Financial Factors in the Economic and Monetary Union

2020 
This thesis analyses how the growing importance of financial factors has affected the functioning of EMU during the sovereign debt crisis. Rapid financial integration and development amplified existing vulnerabilities in the monetary union and but also created new ones that were not foreseen. Chapter 2 looks at the current account imbalances in EMU. We investigate the role of price competitiveness and of domestic demand related to the financial cycle. We find that both matter, but that the financial cycle was more important. We argue for more emphasis on financial and macroprudential policy in EMU, next to competitiveness and structural reforms. Chapter 3 looks at the symmetry of fluctuations in EMU. We show that medium-term fluctuations are much less symmetric than normal short-term fluctuations.
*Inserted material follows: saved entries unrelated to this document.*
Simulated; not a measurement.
{"series": "Adsorption of butyl compounds, BuX, on Mo(110), with half a layer of O in threefold hollows (2×1)", "what_changes": "the head group X", "about": "These values are gathered from the members' own records, and the series may have further members that aren't given here. A pair of members is compared in the methods that have both. The methods disagree on it if two put it in opposite orders, each by more than any stated margin, and it's otherwise too close to tell if one is within that margin. Signs are counted likewise. A percentage is null where the mean size is within the margin. Agreement between methods doesn't show that they're right.", "quantities": [{"quantity": "adsorption energy, in eV", "methods_and_checks": ["Plane-wave PAW DFT, with one adsorbate in a periodic slab's cell. A learned potential proposed the poses, r²SCAN+rVV10 relaxed the best, and the other functionals took its lowest structure, which they relaxed again on metals and left as it was elsewhere, so another form may be lower in them. Each value is for the lowest structure found in which the adsorbate stays whole, counted from the clean slab and the free adsorbate, and is negative for binding. A member that reacted in every start has no such value, and is missing. Reactions weren't searched for and no barrier was calculated, so a member with no remark on a lower product may be only metastable too. Members can also differ in their cell, as each one's coverage shows, and unlike surfaces in their slab's thickness and in how fully they're ended."], "members": [{"member": "BuNH2", "note": "0.9 per nm²; N bonded to the surface's Mo at 2.34 Å; its class is unchecked against measurements", "r²SCAN+rVV10": -1.6, "rev-vdW-DF2": -1.46, "vdW-DF2": -1.2}, {"member": "BuOH", "note": "0.9 per nm²; O bonded to the surface's Mo at 2.36 Å; its class is unchecked against measurements", "r²SCAN+rVV10": -1.26, "rev-vdW-DF2": -1.07, "vdW-DF2": -0.92}, {"member": "BuSH", "note": "0.9 per nm²; S bonded to the surface's Mo at 2.59 Å; the search also met a lower product of a reaction, at -2.54 eV in r²SCAN+rVV10; its class is unchecked against measurements", "r²SCAN+rVV10": -1.45, "rev-vdW-DF2": -1.3, "vdW-DF2": -0.96}, {"member": "BuPO3H2", "note": "0.6 per nm²; O bonded to the surface's Mo at 2.18 Å, hydrogen-bonded; the search also met a lower product of a reaction, at -2.72 eV in r²SCAN+rVV10; its class is unchecked against measurements", "r²SCAN+rVV10": -2.46, "rev-vdW-DF2": -2.17, "vdW-DF2": -1.74}], "agreement": {"margin": 0.05, "all methods": {"on_each_member's_sign": {"agree": 4, "disagree": 0}, "on_each_pair's_order": {"agree": 5, "disagree": 0, "too_close_to_tell": 1}}, "rev-vdW-DF2 against r²SCAN+rVV10": {"on_each_member's_sign": {"agree": 4, "disagree": 0}, "on_each_pair's_order": {"agree": 6, "disagree": 0}, "mean_difference": 0.193, "mean_absolute_difference_as_percent_of_the_mean_size": 11.4, "mean_absolute_difference_in_changes_between_members_as_percent_of_their_mean_size": 13.1}, "vdW-DF2 against r²SCAN+rVV10": {"on_each_member's_sign": {"agree": 4, "disagree": 0}, "on_each_pair's_order": {"agree": 5, "disagree": 0, "too_close_to_tell": 1}, "mean_difference": 0.488, "mean_absolute_difference_as_percent_of_the_mean_size": 28.8, "mean_absolute_difference_in_changes_between_members_as_percent_of_their_mean_size": 32.8}}}]}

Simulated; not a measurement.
{"formula": "CuAuZn4", "space_group": "C2/m", "property": "Bader charges", "method": {"name": "r²SCAN, with Bader's analysis of the density", "program": "our DFT code", "known_error": "In our tests on over 100 crystals, our DFT code's and VASP's mean charges of an element differed by 0.01 e in the median, and by about 0.3 e at most, in perchlorates, where our DFT code's match a calculation with all the electrons."}, "notes": ["Sites are numbered by element in the order of the structure's list, and are given only where an element's atoms differ by 0.05 e or more.", "A Bader charge is not an oxidation state: in a salt it's usually smaller, and in an alloy it also counts how the atoms share the space.", "Our own script averages the atoms' charges, and gives any maximum of the density on a bond between two like atoms of a non-metal or metalloid to those atoms.", "Electrons between the atoms, as in an electride, count as an atom's unless the density has a maximum there.", "The values leave out spin–orbit coupling."], "structure": {"cell": {"a": 4.635, "b": 8.229, "c": 4.614, "beta": 106.76}, "sites": [["Cu", "2a", 0, 0, 0], ["Au", "2d", 0, 0.5, 0.5], ["Zn", "4g", 0, 0.3285, 0], ["Zn", "4h", 0, 0.1632, 0.5]], "relaxed_in": "r²SCAN", "starting_structure": "a calculated one from the Alexandria database"}, "values": {"mean_charges_e": {"Cu": -0.08, "Au": -0.89, "Zn": 0.24}, "charges_of_unlike_sites_e": {"Zn1": 0.19, "Zn2": 0.29}, "mean_basin_volumes_Å3": {"Cu": 13.2, "Au": 20.1, "Zn": 12.7}}, "ground_state": {"method": "r²SCAN", "program": "our DFT code", "energy_above_hull_meV_per_atom": 52, "magnetic_order": "none"}, "run_times": {"this_property": ["Our DFT code, r²SCAN single point with Bader charges (6 atoms, 972 k-points): 35 s on 4 vCPUs (AMD EPYC)."]}}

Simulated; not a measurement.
{"formula": "W2O4(PO4)", "space_group": "P2_12_12_1", "property": "vacancy", "of": {"defect": "W vacancy", "charge": 0}, "method": {"name": "r²SCAN+U (U = 3 eV on W) supercell, relaxed in a fixed cell", "program": "dft", "known_error": ""}, "notes": ["An element's sites are numbered in the order in which the structure lists them.", "The values leave out spin–orbit coupling.", "The remaining notes are on the crystal's structure and ground state.", "The magnetic orders were compared without spin–orbit coupling, which is strong on W, and can change which is lowest.", "r²SCAN+U can choose the wrong magnetic order, or give one to a crystal that really has none.", "A U can give moments to a compound with one d electron that really has none, as it does the metal SrVO₃, and VO₂, whose ions really pair."], "caution": "The crystal's structure or ground state is in some doubt; see the notes after the results.", "structure": {"cell": {"a": 5.296, "b": 6.606, "c": 17.438}, "sites": [["W", "4a", 0.2423, 0.0884, 0.4556], ["W", "4a", 0.2442, 0.7467, 0.6274], ["P", "4a", 0.2333, 0.4497, 0.312], ["O", "4a", 0.0233, 0.5617, 0.5874], ["O", "4a", 0.0235, 0.0529, 0.1789], ["O", "4a", 0.018, 0.9011, 0.4025], ["O", "4a", 0.0351, 0.7311, 0.0047], ["O", "4a", 0.052, 0.408, 0.8341], ["O", "4a", 0.2332, 0.6093, 0.7281], ["O", "4a", 0.2424, 0.2589, 0.3615], ["O", "4a", 0.2458, 0.9088, 0.5412]], "relaxed_in": "r²SCAN+U (U = 3 eV on W)", "starting_structure": "a measured one from the Crystallography Open Database"}, "values": {"formation_energy_with_its_atom_put_in_its_element_eV": null, "element_as": null, "change_of_net_moment_muB": null}, "ground_state": {"method": "r²SCAN+U", "program": "dft", "energy_above_hull_meV_per_atom": 0, "magnetic_order": "ferromagnetic", "kind_of_order_is_decided_in_this_method": false}, "notes_on_the_results": {"notes": ["Its energy isn't settled. It changes the moments of atoms over 5.3 Å away by up to 0.4 μB, so the supercell has left the crystal's magnetic state. In a supercell of 88 atoms that repeats every 8.5 Å, the calculation gave 7.43 eV for the vacancy on W1, against W's fitted energy. The cell's net moment changed by −7.14 μB. A lone vacancy's energy in this crystal may be very different, so nothing here counts as a value. A learned potential (PET-OMat) gave DFT its first guess.", "The remaining notes are on the crystal's structure and ground state.", "The magnetic order is undecided, since the lowest states are too close to rank with confidence.", "The ground state's Fermi level lies about 1.1 eV above a gap of about 1.4 eV, with 4 electrons between them for every 44 atoms.", "The crystal comes out as a metal with its U, which suits insulators: a U favours moments, and an order of charges or orbitals that would open a gap can be missed."]}, "run_times": {"this_property": ["The learned potential PET-OMat, relaxations of a supercell with a vacancy (87 atoms, 2 defect positions): 4.8 min on 16 vCPUs (Intel Xeon).", "r²SCAN+U relaxation in a fixed cell, 9 runs (16 k-points, spin-polarised): from 4.2 min to 16 min (both of those: 87 atoms, 14 steps) on 16 vCPUs, summing to 1.7 h.", "r²SCAN+U single point, 4 runs (spin-polarised): from 17 s (44 atoms, 32 k-points) to 3.1 min (87 atoms, 16 k-points) on 16 vCPUs, summing to 7.9 min.", "r²SCAN+U single point, 2 runs (87 atoms, 144 k-points, spin-polarised): 12 to 17 min each on 32 vCPUs (Intel Xeon).", "Together these used 46 vCPU-hours.", "Its runs, timed or not, include those on the perfect crystal, but not any shared ones behind its element's energy."]}}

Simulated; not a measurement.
{"formula": "Hf4Fe3Cu", "space_group": "P4/mmm", "property": "plasma frequency and Fermi velocity", "method": {"name": "r²SCAN", "program": "The DFT code and BoltzTraP2 26.3.1", "known_error": "In our tests on 28 metals, its plasma frequencies missed the measured ones by 13% in the median and were mostly too high, most of all in the magnets Fe and FeSn, at 1.7 and 2.6 times the measured."}, "notes": ["BoltzTraP2 interpolated the bands from 1012 irreducible k-points. The sums over the Fermi surface are at 300 K, without spin–orbit coupling. The plasma frequency is Drude's, unscreened. All electrons are taken to have one mean free path λ, which isn't calculated. Correlations that make electrons heavier are left out.", "These are the figures of the magnetic order that is given, and can change much with that order.", "The remaining notes are on the crystal's structure and ground state.", "r²SCAN puts the magnetic metals Cr, Fe and Co too low in energy beside many of their compounds, so one that has been made can seem unstable, most of all where that element is among its competing phases.", "r²SCAN can give a metal moments that are too large, or that the real one lacks, and can choose the wrong order."], "caution": "The crystal's structure or ground state is in some doubt; see the notes after the results.", "values": {"plasma_frequency_eV": 3.63, "rms_fermi_velocity_1e5_m_per_s": 3.85, "resistivity_times_mean_free_path_1e-16_ohm_m2": 15.8, "lowest_plasma_frequency_eV": 2.63, "highest_plasma_frequency_eV": 4.04, "resistivity_times_mean_free_path_along_best_axis_1e-16_ohm_m2": 12.9, "resistivity_times_mean_free_path_along_worst_axis_1e-16_ohm_m2": 28.5, "spin_polarisation_of_current_percent": 28}, "structure": {"cell": {"a": 3.167, "c": 12.668}, "sites": [["Hf", "2g", 0, 0, 0.1223], ["Hf", "2g", 0, 0, 0.3668], ["Fe", "1c", 0.5, 0.5, 0], ["Fe", "2h", 0.5, 0.5, 0.2484], ["Cu", "1d", 0.5, 0.5, 0.5]], "relaxed_in": "r²SCAN", "starting_structure": "a calculated one from the Alexandria database"}, "ground_state": {"method": "r²SCAN", "program": "dft", "energy_above_hull_meV_per_atom": 71, "magnetic_order": "ferrimagnetic", "kind_of_order_is_decided_in_this_method": false}, "notes_on_the_results": {"notes": ["The plasma frequency is 4.04 eV in the ab plane and 2.63 along c, with a root mean square of 3.63.", "The resistivity times λ is 12.9 × 10⁻¹⁶ Ω m² in the ab plane and 28.5 along c, with a harmonic mean of 15.8.", "The mean plasma frequency is 2.90 eV for the majority spin and 2.18 eV for the minority spin, which add in squares. In these sums the two spins have 0.24 and 0.29 states per eV and atom, with root-mean-square velocities of 4.57 and 3.14 × 10⁵ m/s. With one relaxation time, the current's spin polarisation is 28%, in favour of the majority spin.", "The remaining notes are on the crystal's structure and ground state.", "The magnetic order is undecided, since the lowest states are too close to rank with confidence."]}, "run_times": {"this_property": ["r²SCAN single point with band energies, 8 runs (8 atoms, 784 k-points, spin-polarised): from 26 s (bands at 77 k-points) to 51 s (bands at 396 k-points) on 16 vCPUs (AMD EPYC), summing to 5.3 min.", "BoltzTraP2, band interpolation and Boltzmann transport, 4 runs (8 atoms, 17 bands): from 6 s (77 irreducible k-points) to 13 s (1,012 irreducible k-points) on 4 vCPUs (AMD EPYC), summing to 35 s.", "Together these used 87 vCPU-minutes."]}}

They have also become more correlated with financial factors like credit and house prices. Our medium-term perspective paints a less benign picture of the functioning of EMU that is in line with the debt crisis. Chapter 4 investigates the increase in sovereign bond yields in the debt crisis. We examine whether yields can be explained by macroeconomic fundamentals, and find that several fluctuations cannot. This suggests that some mispricing took place, but outcomes are strongly affected by modelling choices. Chapter 5 discusses the institutional setup of EMU. We describe the weaknesses in the original setup and the reforms implemented since then. They are major achievement, but an imbalance looms between the degree of risk sharing and the degree of national sovereignty. We propose ways to improve this balance.